We decided the step ladder would be tall enough after all, so Hank moved it over near the trunk, then climbed up with his chain saw, while Jim and Marie positioned the forked stick under the branch between the swarm and the trunk. Marie preferred that I stay back from the swarm and let them handle the saws and forked sticks and all, since I had just last summer had an allergic reaction to a couple bee stings at their place, which brought out the first responders from Ashland and the ambulance from Columbia. Although swarms are typically not aggressive, I was still somewhat nervous around bees since my reaction, so I sat in my “bug baffler” on the tailgate of the truck and watched as Jim and Marie braced the forked stick against the branch and Hank started the chainsaw and queried, “Ready?” Then apparently, Hank’s new chainsaw cut more quickly than his old one, the branch began falling much more quickly than we had expected, the branch began to sway, Jim and Marie had trouble holding the stick steady, and suddenly half the swarm fell down in a clump on their heads.

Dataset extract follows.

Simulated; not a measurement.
{"formula": "KB5O7(OH)2·H2O", "space_group": "P2_1/c", "property": "surface energy and band edges", "of": {"face": "(1 0 0)", "termination": "H, with O2H at 0.92 Å beneath it as cut"}, "method": {"name": "r²SCAN+rVV10 on a slab, with HSE06 for the band edges that are marked so", "program": "dft", "known_error": "In our tests on ten faces, ionisation energies were on average 0.4 eV off in HSE06 and 0.8 in r²SCAN, and up to 1.1 and 1.7 too low (MgO), and seven faces' affinities 0.3 and 0.4 eV off on average, and up to 0.9 and 1.2; the surface energy is untested."}, "notes": ["The band edges are the crystal's own, and leave out the face's states in the gap.", "Layers, chains or molecules can stay where the learned potential left them, with forces under the limit, so the outer atoms' moves are unsure.", "The cut isn't flat, but goes round some atoms.", "The cut breaks only hydrogen bonds, 9.6 H···O (1.74 to 1.78 Å) per nm², for the two new faces together.", "The slab is bare and stoichiometric. A learned potential (PET-OMat) chose its cut and starting positions, from which r²SCAN+rVV10 relaxed it, with its middle held. A reconstruction may have been missed.", "The remaining notes are on the crystal's structure and ground state.", "The gap in r²SCAN+rVV10 is typically 20 to 30% too narrow, by our tests."], "caution": "Some of these results are doubtful; see the notes after them.", "values": {"surface_energy_J_per_m2": 0.31, "cleavage_energy_meV_per_A2": 38.4, "ionisation_energy_eV": 7.34, "electron_affinity_eV": 0.5, "ionisation_energy_hse06_eV": 8.2, "electron_affinity_hse06_eV": 0.04, "gap_at_face_eV": 6.54, "empty_surface_states_below_conduction_bottom_eV": 0.3, "tensile_surface_stress_averaged_over_directions_N_per_m": 0.1, "outer_atoms_move_out_from_slab_middle_A": {"H": -0.16}}, "structure": {"cell": {"a": 9.415, "b": 7.384, "c": 11.275, "beta": 97.55}, "sites": [["K", "4e", 0.1705, 0.068, 0.2331], ["H", "4e", 0.4057, 0.1784, 0.4848], ["H", "4e", 0.4071, 0.6925, 0.78], ["H", "4e", 0.4431, 0.6572, 0.6071], ["H", "4e", 0.4596, 0.0664, 0.7238], ["B", "4e", 0.068, 0.6917, 0.0656], ["B", "4e", 0.1329, 0.0921, 0.9281], ["B", "4e", 0.2041, 0.5497, 0.2451], ["B", "4e", 0.2485, 0.0242, 0.5372], ["B", "4e", 0.3297, 0.6133, 0.4501], ["O", "4e", 0.042, 0.1981, 0.986], ["O", "4e", 0.1062, 0.6854, 0.1851], ["O", "4e", 0.1202, 0.0775, 0.8081], ["O", "4e", 0.1387, 0.5909, 0.9884], ["O", "4e", 0.2358, -0.0021, 1.0023], ["O", "4e", 0.2776, 0.05, 0.6574], ["O", "4e", 0.3134, 0.6385, 0.33], ["O", "4e", 0.3189, 0.1098, 0.4557], ["O", "4e", 0.4377, 0.6975, 0.5208], ["O", "4e", 0.4432, 0.5895, 0.7371]], "relaxed_in": "r²SCAN+rVV10", "starting_structure": "a measured one from the Crystallography Open Database", "slab": {"atoms": 240, "thickness_A": 28.0, "surface_cell": {"a": 7.38, "b": 11.28, "gamma": 90.0}}}, "ground_state": {"method": "r²SCAN+rVV10", "program": "dft", "energy_above_hull_meV_per_atom": 0, "magnetic_order": "none"}, "notes_on_the_results": {"notes": ["The lowest of the face's empty states lies only 0.80 eV under the vacuum level, and so may reach well outside the face.", "The gap is wider than any in our tests, so the band edges may be off by more than in those."]}, "run_times": {"this_property": ["The learned potential PET-OMat, first guess at the structure, which DFT may not use (80 atoms): 33 s on 4 vCPUs (AMD EPYC).", "The learned potential PET-OMat, screening and relaxations of candidate slabs, 5 runs: from 9 s (at most 128 atoms) to 18 min (at most 200 atoms, 7 faces) on 16 vCPUs, summing to 42 min.", "r²SCAN+rVV10 relaxation in a fixed cell, 6 runs (cell with vacuum): from 62 s (240 atoms, 6 k-points, 6 steps) to 2.6 min (240 atoms, 4 k-points, 6 steps) on 16 vCPUs, summing to 9.7 min.", "r²SCAN+rVV10 single point, 12 runs: from 9 s (80 atoms, 20 k-points) to 2.0 min (240 atoms, 4 k-points, cell with vacuum) on 16 vCPUs, summing to 8.4 min.", "r²SCAN+rVV10 single point with band energies, 5 runs: from 6 s (80 atoms, 8 k-points, bands at 1 k-point) to 1.7 min (240 atoms, 4 k-points, bands at 14 k-points, cell with vacuum) on 16 vCPUs (AMD EPYC), summing to 4.4 min.", "HSE06 single point (80 atoms, 8 k-points): 24 s on 32 vCPUs (AMD EPYC).", "HSE06 single point, 3 runs (4 k-points, cell with vacuum): from 88 s (80 atoms) to 4.9 min (160 atoms) on 16 vCPUs, summing to 10 min.", "Together these used 20 vCPU-hours.", "These runs were for 3 cuts of its faces together."]}}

By then, thousands of bees were flying everywhere. Jim told Marie he could handle the branch and that she should get away from the bees, so she began walking calmly but quickly across the field toward the creek. Since I had my bee veil on, I took Marie’s place and helped Jim guide the branch with the remaining bees down to the ground, not as slowly as we had originally imagined, but slowly enough. After the branch was most of the way down, I moved the bee box closer, and Jim shook the rest of the bees into the box. Then we all stood and watched in amazement for a good while as thousands of bees began pouring into the box. Later, I asked Hank and Marie what they had been planning to do before we showed up and got them involved in catching this swarm, and they said, “This, of course. This is absolutely what we were meant to do today.


I’m just catching up on your old posts now, and this one made me homesick for Missouri. Thank you! (I think.)